I basically do sequences of dump and load, but at some point I want to delete one of the loaded entries. How can I do that? Is there a way to remove, or edit entries saved with Python pickle/cpickle?
Edit: The data is saved with pickle in a binary file.
To delete a pickled object from a binary file you must rewrite the whole file.
The pickle
module doesn't deal with modifications at arbitrary portions of the stream, so there is no built-in way of doing what you want.
Probably the simplest alternative to binary files is to use the shelve
module.
This module provides a dict
like interface to a database containing the pickled data, as you can see from the example in the documentation:
import shelve
d = shelve.open(filename) # open -- file may get suffix added by low-level
# library
d[key] = data # store data at key (overwrites old data if
# using an existing key)
data = d[key] # retrieve a COPY of data at key (raise KeyError if no
# such key)
del d[key] # delete data stored at key (raises KeyError
# if no such key)
flag = key in d # true if the key exists
klist = list(d.keys()) # a list of all existing keys (slow!)

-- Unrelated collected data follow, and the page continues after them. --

First-principles data

Cd2PtAg (P4/mmm), on the lattice of Mg2PtAg
functional: SCAN+rVV10
density of states within about 0.2 eV of the Fermi energy: 0.301 states/eV per atom
average Fermi velocity: 10.15 10⁵ m/s

L12 Au3Cu, +2% equibiaxial strain in (110)
functional: HISS
remark: doubtful: the k-mesh, or the interpolation on it, may be too coarse
density of states within about 0.2 eV of the Fermi energy: 0.265 states/eV per atom
average Fermi velocity: 10.52 10⁵ m/s

rhombohedral SnGeSi6 (R3m, No. 160)
functional: r²SCAN
V/N: 22 A^3/atom

monoclinic Ta2NbGeSi5 (C2, No. 5)
functional: GGA-PBEsol
formation energy per atom: -0.6 eV/atom

tetragonal ZnCuO2 (P4/mmm, No. 123)
functional: HSE06+D3(BJ)
computed band-gap energy: 0.0 eV

monoclinic LaCuSe2 (C2/m, No. 12)
functional: PET-OMAD-S (machine-learned potential)
compression modulus: 46 GPa

L12 HfPt3
functional: DFT-LDA
formation energy per atom: -1.1 eV/atom
observed: HfPt3 (P63/mmc): formation enthalpy = -513 kJ/mol (298 K)

monoclinic Lu2Si2O7 (C2/m, No. 12)
functional: PBEsol+D3(BJ)
formation energy per atom: -3.3 eV/atom

monoclinic Ba2Cu2STeSe (Cm, No. 8)
functional: vdW-DF-cx
V/N: 25 A^3/atom

trigonal Cd2ZnS2Te (P3m1, No. 156)
functional: Stillinger-Weber (force field)
lowest Γ-point phonon frequency excluding acoustic modes (imaginary reported as negative): 61.76 cm^-1

tetragonal BeCu2GeTe4 (I-42m, No. 121)
functional: mBEEF
remark: doubtful: it includes the strain energy of another functional's geometry
formation energy per atom: -0.2 eV/atom

monoclinic Rb2Zn2OSe2 (C2/m, No. 12)
functional: HISS
me*: 0.24 m0

tetragonal TaTe4 (P4/mcc, No. 124), shear strain of +3.38% between the [110] and [001] directions
functional: BEEF-vdW
remark: without LO-TO splitting
highest-frequency Γ mode without LO–TO splitting: 172 cm^-1

alpha-Sn (Fd-3m, No. 227), -2.4% equibiaxial strain in (001)
functional: r²SCAN
density of states within about 0.2 eV of the Fermi energy: 0.029 states/eV per atom
E_strained − E_unstrained: 9.327 meV/atom
average in-plane normal stress (+ tensile, − compressive): -1.820 GPa

tetragonal ScRh2Ni (P4/mmm, No. 123), lattice fixed to that of ScRh2Pt
functional: r²SCAN
average nearest-neighbor distance: 2.766 Å
mean distance d_avg of the 12 nearest atoms from the Ni site: 2.773 Å

tetragonal AgNiZn2 (P4/mmm, No. 123)
functional: HSE03
computed band-gap energy: 0.0 eV

MgCdGe2P4 (I-4)
functional: GGA-PBEsol
θD from elastic constants: 350.6 K

Sn4Se5 (I4/m)
functional: MACE-MPA-0 (machine-learned potential)
remark: without LO-TO splitting
highest-frequency Γ mode without LO–TO splitting: 128 cm^-1

orthorhombic Ag2InF5 (Immm, No. 71)
functional: CAM-B3LYP
computed lowest direct band-gap energy E_dir: 5.986 eV

AlIn3S6 (Cm)
functional: PET-OMat-S+D3(BJ) (machine-learned potential)
aggregate shear-wave velocity VS: 1.933 km/s
θD from elastic constants: 210.7 K

KBiSeTe (R3m)
functional: PET-MAD-S 1.6 (machine-learned potential)
lowest Γ-point phonon frequency excluding acoustic modes (imaginary reported as negative): 58.65 cm^-1
mean κ_lat (T = 300 K): 1.167 W m⁻¹ K⁻¹
κph(300 K) perpendicular to the c axis: 1.314 W m⁻¹ K⁻¹
phonon thermal conductivity along the c-axis at 300 K: 0.871 W m⁻¹ K⁻¹
average κL at 300 K (isotopically pure): 1.169 W m⁻¹ K⁻¹

tetragonal YZrIr2Al (I-4m2, No. 119), -1.2% [001] uniaxial strain
functional: HSE
remark: without LO-TO splitting
highest-frequency Γ mode without LO–TO splitting: 337 cm^-1

orthorhombic Sb4O4TeS (Cmmm, No. 65)
functional: SevenNet-0 (machine-learned potential)
formation energy per atom: -0.8 eV/atom

rhombohedral CsRb2BiF6 (R3, No. 146), +0.5% equibiaxial strain in (0001)
functional: PET-MAD-S 1.6 (machine-learned potential)
V/N: 23 A^3/atom

trigonal SnS (P3m1, No. 156), +1.5% equibiaxial strain in (0001)
functional: HSE
computed lowest direct band-gap energy E_dir: 1.630 eV
observed: unstrained SnS (α, orthorhombic): smallest direct gap = 1.3 eV

tetragonal CoCuAl (P4/nmm, No. 129)
functional: GGA-PBEsol
lowest Γ-point phonon frequency excluding acoustic modes (imaginary reported as negative): 135.5 cm^-1

tetragonal AgInI4 (I-4, No. 82)
functional: GGA-PBEsol
static dielectric constant: 7

monoclinic Lu3Bi2SbO6 (C2/m, No. 12)
functional: r²SCAN+D3(BJ)-ATM
V/N: 17 A^3/atom

trigonal Pt3TeSe5 (P3m1, No. 156)
functional: DFT-LDA
density of states within about 0.2 eV of the Fermi energy: 0.318 states/eV per atom

trigonal Cs3F2Cl (P-3m1, No. 164)
functional: HSE
computed band-gap energy: 6.3 eV

tetragonal SrMn2C2 (I4/mmm, No. 139)
functional: GGA-PBEsol
remark: doubtful: it relaxed to a cell whose proportions differ from the given one's by over 8%; without LO-TO splitting
highest-frequency Γ mode without LO–TO splitting: 618 cm^-1

Ba2Zn2OSe2F2 (I4/mmm)
functional: DFT-LDA
isotropic shear modulus μ (Hill approximation): 36.50 GPa
polycrystalline Young's modulus (Hill): 95.26 GPa
second-order elastic constant C11: 136.8 GPa
second-order elastic constant C12: 87.13 GPa
second-order elastic constant C13: 57.23 GPa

formula & symmetry & system & functional & remark & result \\
\hline
layered hexagonal MgMoN2 & - & scandium at the magnesium position, 25% Sc doping & HSE06 hybrid DFT & - & calculated E_LUMO − E_HOMO 0.000 eV \\
InGaSTe & P-6m2 & bismuth at the tellurium position, on 1 of 8 sublattice sites & r2SCAN+D3(BJ)-ATM & doubtful: the moment doesn't fit the electron count, so bands are partly filled on this k-mesh & calculated E_LUMO − E_HOMO 0.000 eV \\
Sn3Ge13 & Cm & antimony at the tin position (site 1 of 3), on 1 of 6 sublattice sites & HSE06 hybrid DFT & - & calculated E_LUMO − E_HOMO 0.000 eV \\
Al8PAs5Sb2 & Cm & neutral arsenic vacancy (site 4 of 5), 32-atom simulation cell & DFT (PBEsol) & - & calculated E_LUMO − E_HOMO 0.000 eV \\
Hg2Zn5S4Se3 & Cm & - & N12 & - & calculated E_LUMO − E_HOMO 0.068 eV \\
LaAgO & P4/nmm & manganese at the silver position, on 1 of 8 sublattice sites & HSE06 hybrid DFT & doubtful: the moment doesn't fit the electron count, so bands are partly filled on this k-mesh & calculated E_LUMO − E_HOMO 0.000 eV; net spin magnetic moment per cell 5 Bohr magnetons; highest spin magnetic moment among all atomic sites 4.514 Bohr magnetons \\
Cu2ZnSnS4 & I-4 & silicon at the tin position, on 1 of 5 sublattice sites & mBEEF & - & calculated E_LUMO − E_HOMO 0.706 eV \\
InAl3B2P6 & P1 & neutral P vacancy (site 1 of 6), 24-atom cell & DFT (PBEsol) & - & calculated E_LUMO − E_HOMO 0.000 eV \\
chalcopyrite ZnSiP2 & - & rhodium at the silicon position, 25% Rh doping & optB88-vdW & - & calculated E_LUMO − E_HOMO 0.000 eV \\
Al5P3As2 & C2 & neutral arsenic vacancy, 30-atom simulation cell & evGW0@r2SCAN & - & calculated E_LUMO − E_HOMO 0.986 eV \\
Rb5AgO2Te & P4/mmm & neutral oxygen vacancy, 36-atom simulation cell & DFT (PBEsol) & - & calculated E_LUMO − E_HOMO 0.612 eV \\
In4Ga4P3As5 & P3m1 & neutral Ga interstitial, 48-atom cell & MS-B86bl & - & calculated E_LUMO − E_HOMO 0.000 eV \\
Rb2CrH5 & P4/mmm & Co substituting for Cr, 1 in 4 & PBEsol+SOC & not the ground state & calculated E_LUMO − E_HOMO 0.189 eV \\
Cd5Hg3S4Se4 & R3m & - & vdW-DF3-opt2 & - & calculated E_LUMO − E_HOMO 0.000 eV \\
TaSe2 & - & niobium at the tantalum position in a sheet, on 1 of 12 sublattice sites & HSEsol & doubtful: a reported test of magnetic order or of stability may not show what is said of it & calculated E_LUMO − E_HOMO 0.088 eV \\
Mg2Cd4S3Se3 & P2/m & arsenic at the selenium position (next to 2 Cd and 4 Mg), on 1 of 6 sublattice sites & DFT (PBEsol) & - & calculated E_LUMO − E_HOMO 0.000 eV \\
Ba2VO4 & P21/c & - & B3PW91 & - & calculated E_LUMO − E_HOMO 2.676 eV; highest spin magnetic moment among all atomic sites 0.884 Bohr magnetons \\
CrPO4F & C2/c & - & CAM-B3LYP & - & calculated E_LUMO − E_HOMO 4.663 eV; highest spin magnetic moment among all atomic sites 1.789 Bohr magnetons \\
In3Ga2AsSb4 & P1 & Si substituting for In (next to 1 As and 3 Sb), 1 in 9 & rMS-RPBEl & - & calculated E_LUMO − E_HOMO 0.000 eV \\
AgHgPS4 & Pc & Sb substituting for S (site 1 of 4), 1 in 16 & SCAN0 & - & calculated E_LUMO − E_HOMO 1.890 eV; net spin magnetic moment per cell 1 Bohr magnetons; highest spin magnetic moment among all atomic sites 0.477 Bohr magnetons \\
Ga2Al3N2P3 & P1 & silicon at the aluminum position (site 2 of 3), on 1 of 9 sublattice sites & PBEsol+D3(BJ) & - & calculated E_LUMO − E_HOMO 0.000 eV \\
MgZrN2 & Pnma & copper at the magnesium position, on 1 of 8 sublattice sites & HSE06 hybrid DFT & - & calculated E_LUMO − E_HOMO 1.873 eV; net spin magnetic moment per cell 1 Bohr magnetons; highest spin magnetic moment among all atomic sites 0.586 Bohr magnetons \\
LiCaUF8 & I-4 & - & SOGGA11-X & - & calculated E_LUMO − E_HOMO 6.702 eV; highest spin magnetic moment among all atomic sites 1.004 Bohr magnetons \\
SrPbSn2O6 & Imm2 & neutral tin vacancy, 30-atom simulation cell & DD-r2SCANH & - & calculated E_LUMO − E_HOMO 1.708 eV \\
BaCaAg2As2 & P-3m1 & lead at the silver position, on 1 of 8 sublattice sites & HSE06 hybrid DFT & - & calculated E_LUMO − E_HOMO 0.000 eV \\
CdHg3SeTe3 & R3m & arsenic at the selenium position, on 1 of 4 sublattice sites & BEEF-vdW & - & calculated E_LUMO − E_HOMO 0.000 eV \\
WMoS2Te2 & R3m & nitrogen at the sulfur position (next to 3 Mo), on 1 of 8 sublattice sites & DFT (PBEsol) & doubtful: the moment doesn't fit the electron count, so bands are partly filled on this k-mesh & calculated E_LUMO − E_HOMO 0.000 eV \\
BaAl4S7 & Pmn21 & arsenic at the sulfur position (site 3 of 4), on 1 of 14 sublattice sites & HLE17 & - & calculated E_LUMO − E_HOMO 1.524 eV \\
Hg5O4Br2 & Ibam & neutral bromine-on-mercury antisite defect (site 3 of 3), 44-atom simulation cell & DFT (PBEsol) & - & calculated E_LUMO − E_HOMO 0.058 eV \\
In5AlP5Sb & P3m1 & neutral phosphorus-on-indium antisite defect (site 1 of 5), 48-atom simulation cell & DFT (PBEsol) & - & calculated E_LUMO − E_HOMO 0.000 eV \\
ZrS3 & P21/m & nickel at the zirconium position, on 1 of 8 sublattice sites & HSE06 hybrid DFT & - & calculated E_LUMO − E_HOMO 0.929 eV \\
In4N3P & Pm & As substituting for N (site 2 of 3), 1 in 12 & HSE06 hybrid DFT & - & calculated E_LUMO − E_HOMO 0.058 eV \\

Computed values

1. CsBiIn2Br6 [R3, No. 146]: r²SCAN+rVV10 theoretical minimum direct band gap with spin-orbit coupling 1.16 eV
2. PdRuO4 [P21/c, No. 14]: r²SCAN stiffness matrix element C46 -44.0 GPa
3. Y5Se4S [I4/mmm]: r²SCAN number of 4d electrons per yttrium atom in filled states 2.2, number of 4p electrons per selenium atom in filled states 4.6, occupied Se 4p band center relative to the Fermi level -5.22 eV, number of 3p electrons per sulfur atom in filled states 4.6, occupied S 3p band center relative to the Fermi level -5.62 eV
4. Dy2Al [Pnma]: r²SCAN incompressibility 58 GPa
5. Sr3Ta2O8 [R-3m, No. 166]: r²SCAN non-SOC r2SCAN band gap 4.88 eV
6. V2Fe3Zn [P4/mmm, No. 123]: r²SCAN Re ε_r at 633 nm wavelength 1.5, imaginary part of the relative permittivity at 633 nm 30
7. ordered CuSiAs0.5P1.5 [C2, No. 5]: HSE theoretical bandgap 0.0 eV
8. Hf4ZnGe [P4/mcc, No. 124]: r²SCAN absolute value of the nuclear quadrupole coupling constant of zinc 18.7 MHz, highest ν_NQR(Zn) 5.62 MHz, main component V_zz of the EFG tensor at Ge 12.6 ×10²¹ V/m², electric field gradient asymmetry η at the germanium nucleus 0.00, absolute value of the nuclear quadrupole coupling constant of germanium 59.9 MHz, highest ν_NQR(Ge) 9.99 MHz
9. ScInTeO6 [P-31c, No. 163]: r²SCAN valence-band hole effective mass within the ab plane 9.8 m₀, m_h* (∥ c) 3.0 m₀
10. SrCaYBiO6 [P-1]: r²SCAN electron band mass 0.73 m₀
11. Sb2I2F11 [C2, No. 5]: r²SCAN+rVV10 average Bader volume of Sb 8.3 Å^3, average Bader volume of I 35.3 Å^3, average Bader volume of F 15.5 Å^3
12. SrLa2RhO6 [P21/c, No. 14]: r²SCAN mean net atomic charge of Sr from Bader analysis 1.55 e, mean net atomic charge of La from Bader analysis 2.13 e, mean net atomic charge of Rh from Bader analysis 1.62 e, mean net atomic charge of O from Bader analysis -1.24 e
13. Ba4Pd3ThO12 [R-3m, No. 166]: r²SCAN electron DOS mass m_de 18 m₀, electron effective density of states (Nc) at room temperature 2e+21 per cm³, splitting between the lowest and second-lowest conduction bands 0.00 eV, effective mass of holes 4.5 m₀, hole DOS effective mass 8.6 m₀, valence-band effective DOS at room temperature 6.3e+20 per cm³
14. BaLaRuIn2 [P4/mmm]: r²SCAN ε″ (interband, 0.5 eV) 19, ε″ (interband, 0.75 eV) 13, ε″ (interband, 1 eV) 13, ε″ (interband, 1.25 eV) 12, ε″ (interband, 1.5 eV) 11, ε″ (interband, 2 eV) 13
15. K2PbNpCl8 [P2/m, No. 10]: r²SCAN+U energy above the convex hull 64 meV atom⁻¹, D_calc 3.26 g/cm^3
16. K3CuP2S7 [P21/c]: r²SCAN+rVV10 number of 3p electrons per potassium atom in filled states 6.0, centroid of the occupied K 3p PDOS (E_VBM = 0) -13.22 eV, number of 3d electrons per copper atom in filled states 9.7, centroid of the occupied Cu 3d PDOS (E_VBM = 0) -1.24 eV, number of 3p electrons per phosphorus atom in filled states 2.8, number of 3p electrons per sulfur atom in filled states 4.7
17. C20H15AuN2Sn [C2/c, No. 15]: r²SCAN+rVV10 energy separation between the two highest valence bands 0.00 eV
18. K2CaMgBi2 [P-4m2, No. 115]: r²SCAN+rVV10 ΔH_f -0.7 eV per atom
19. Sr2ZrIrO6 [Fm-3m, No. 225]: r²SCAN D(E_F) with spin-orbit interaction 0.34 per eV per atom
20. GaSnMoO6 [P42nm, No. 102]: r²SCAN+U bulk-to-shear modulus ratio 2.05, longitudinal acoustic velocity 7.68 km/s, v_t 4.18 km/s, average sound velocity 4.66 km/s, Debye temperature T_D 623 K, amorphous limit of the lattice thermal conductivity 1.8 W/m-K
21. Y4IrAg3 [P4/mmm, No. 123]: r²SCAN average Bader volume of Y 16.2 Å^3, average Bader volume of Ir 29.5 Å^3, average Bader volume of Ag 29.3 Å^3
22. Sc4RuAu3 [P4/mmm, No. 123]: r²SCAN number of 3d electrons per scandium atom in filled states 1.8, occupied Sc 3d band center relative to the Fermi level -2.37 eV, number of 4d electrons per ruthenium atom in filled states 7.5, occupied Ru 4d band center relative to the Fermi level -2.09 eV, number of 5d electrons per gold atom in filled states 9.6, occupied Au 5d band center relative to the Fermi level -5.29 eV
23. Ba4Ti3O10 [Fmm2]: r²SCAN incompressibility 105 GPa
24. spinel CuCo2Se4 [Fd-3m, No. 227]: r²SCAN incompressibility 102 GPa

First-principles data

| formula | system | method | remark | reaction energy per molecule, averaged over the layer [eV] | adsorption reaction energy of the weakest-bound molecule in the layer (negative = exothermic) [eV] |
|---|---|---|---|---|---|
| β-Si3N4(0001) with 6.0 OH/nm² and 6.0 NH/nm² | full inhibitor layer of butanal (bound by butanal + H* → C4H9O*), inhibitor coverage 6.0 nm⁻² (molecules), 1.50 nm² cell | optB88-vdW//r2SCAN+rVV10 | r2SCAN+rVV10 missed its lab check on layers' densities and losses; the slab has a lower form; this layer may not form | -0.72 | -0.49 |
| amorphous TiO2 surface with an OH density of 4.1 nm⁻² | full inhibitor layer of bis(dimethylamino)dimethylsilane (bound by SiMe2(NMe2)2 + H* → SiC4H12N* + C2H7N), inhibitor coverage 2.0 nm⁻² (molecules), 1.46 nm² cell | r2SCAN+rVV10 | this method missed its lab check on layers' densities and losses; one patch of a glass that a learned potential made | -1.31 | -1.12 |
| clean copper (111) surface | full inhibitor layer of pinacolborane (bound by HBpin → BC6H12O2* + ½ H2), inhibitor coverage 2.7 nm⁻² (molecules), 1.48 nm² cell | rev-vdW-DF2//r2SCAN+rVV10 | r2SCAN+rVV10 missed its lab check on layers' densities and losses | -0.25 | -0.23 |
| clean tungsten (110) surface | full inhibitor layer of acetic acid (bound by AcOH → C2H3O2* + ½ H2), inhibitor coverage 7.4 nm⁻² (molecules), 1.48 nm² cell | optB88-vdW//r2SCAN+rVV10 | r2SCAN+rVV10 missed its lab check on layers' densities and losses | -2.19 | -0.67 |
| bare C54-TiSi2(001) slab | full inhibitor layer of bis(dimethylamino)dimethylsilane (bound by SiMe2(NMe2)2 → SiC4H12N* + C2H6N*), inhibitor coverage 1.3 nm⁻² (molecules), 1.57 nm² cell | rev-vdW-DF2//r2SCAN+rVV10 | r2SCAN+rVV10 missed its lab check on layers' densities and losses; the slab has a lower form | -2.08 | -2.09 |
| amorphous HfO2 surface with an OH density of 6.7 nm⁻² | full inhibitor layer of trimethylamine (bound by NMe3 → NMe3*), inhibitor coverage 1.7 nm⁻² (molecules), 1.19 nm² cell | optB88-vdW//r2SCAN+rVV10 | r2SCAN+rVV10 missed its lab check on layers' densities and losses; one more molecule would fit; one patch of a glass that a learned potential made; this layer may not form | -0.98 | -0.76 |
| clean ruthenium (0001) surface | full inhibitor layer of pinacolborane (bound by HBpin → BC6H12O2* + ½ H2), inhibitor coverage 2.5 nm⁻² (molecules), 1.57 nm² cell | optB88-vdW//r2SCAN+rVV10 | r2SCAN+rVV10 missed its lab check on layers' densities and losses | -1.03 | -0.85 |
| bare TiN(100) surface | full inhibitor layer of isopropanol (bound by iPrOH → C3H7O* + ½ H2), inhibitor coverage 5.0 nm⁻² (molecules), 1.78 nm² cell | RPBE//r2SCAN+rVV10 | r2SCAN+rVV10 missed its lab check on layers' densities and losses; its electronic state is in doubt | -0.19 | 0.56 |
| amorphous SiO2 surface with an OH density of 4.1 nm⁻² | full inhibitor layer of ethanol (bound by EtOH + OH* → C2H5O* + H2O), inhibitor coverage 3.4 nm⁻² (molecules), 1.45 nm² cell | r2SCAN+rVV10 | this method missed its lab check on layers' densities and losses; one patch of a glass that a learned potential made; the slab has a lower form; this layer may not form | -0.10 | 0.02 |
| bare Pt(111) | full inhibitor layer of acetic acid (bound by AcOH → C2H3O2* + ½ H2), 1.67 nm² cell, 7.2 molecules per nm² | rev-vdW-DF2//r2SCAN+rVV10 | r2SCAN+rVV10 missed its lab check on layers' densities and losses | -0.26 | -0.08 |
| amorphous Al2O3 with 7.2 OH per nm² | full inhibitor layer of hexanethiol (bound by HexSH + OH* → C6H13S* + H2O), 1.11 nm² cell, 4.5 molecules per nm² | r2SCAN+rVV10 | this method missed its lab check on layers' densities and losses; one patch of a glass that a learned potential made; the slab has a lower form | -0.03 | -0.07 |
| OH-terminated a-WO3 (4.1 OH/nm²) as a model for tungsten native oxide | full inhibitor layer of pyridine (bound by pyridine + H* → C5H6N*), inhibitor coverage 1.4 nm⁻² (molecules), 1.46 nm² cell | optB88-vdW//r2SCAN+rVV10 | r2SCAN+rVV10 missed its lab check on layers' densities and losses; one more molecule would fit; one patch of a glass that a learned potential made; this layer may not form | -1.33 | -1.21 |
| clean molybdenum (110) surface | full inhibitor layer of 1,3-dimethylimidazol-2-ylidene (bound by IMe → C5H7N2* + ½ H2), inhibitor coverage 2.6 nm⁻² (molecules), 1.54 nm² cell | optB88-vdW//r2SCAN+rVV10 | r2SCAN+rVV10 missed its lab check on layers' densities and losses | -2.42 | -1.83 |
| amorphous MoO3 with an OH density of 4.1 nm⁻², as a model of native Mo oxide | full inhibitor layer of 3-hexyne (bound by hexyne + H* → C6H11*), inhibitor coverage 2.7 nm⁻² (molecules), 1.46 nm² cell | r2SCAN+rVV10 | this method missed its lab check on layers' densities and losses; one patch of a glass that a learned potential made | -1.73 | -1.59 |
| (2×1)-reconstructed Si(100) with each dimer capped by one OH and one H (OH groups all on the same side of the row) | full inhibitor layer of (dimethylamino)trimethylsilane (bound by SiMe3(NMe2) + H* → SiC3H9* + C2H7N), inhibitor coverage 3.4 nm⁻² (molecules), 1.18 nm² cell | ωB97M-V//r2SCAN+rVV10 | r2SCAN+rVV10 missed its lab check on layers' densities and losses | -0.99 | -1.07 |
| amorphous InGaZnO4 surface with an OH density of 6.9 nm⁻² | full inhibitor layer of (dimethylamino)trimethylsilane (bound by SiMe3(NMe2) + H* → SiC3H9* + C2H7N), inhibitor coverage 3.4 nm⁻² (molecules), 1.16 nm² cell | rev-vdW-DF2//r2SCAN+rVV10 | r2SCAN+rVV10 missed its lab check on layers' densities and losses; one patch of a glass that a learned potential made; the slab has a lower form | -0.76 | -0.38 |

# as d was opened WITHOUT writeback=True, beware:
d['xx'] = [0, 1, 2] # this works as expected, but...
d['xx'].append(3) # *this doesn't!* -- d['xx'] is STILL [0, 1, 2]!
# having opened d without writeback=True, you need to code carefully:
temp = d['xx'] # extracts the copy
temp.append(5) # mutates the copy
d['xx'] = temp # stores the copy right back, to persist it
# or, d=shelve.open(filename,writeback=True) would let you just code
# d['xx'].append(5) and have it work as expected, BUT it would also
# consume more memory and make the d.close() operation slower.
d.close() # close it
The database used is ndbm
or gdbm
, depending on the platform and the libraries available.
Note: this works well if the data is not moved to an other platform. If you want to be able to copy the database to an other computer then shelve
wont work well, since it does not provide guarantees regarding which library will be used. In this case using an explicit SQL database is probably the best option.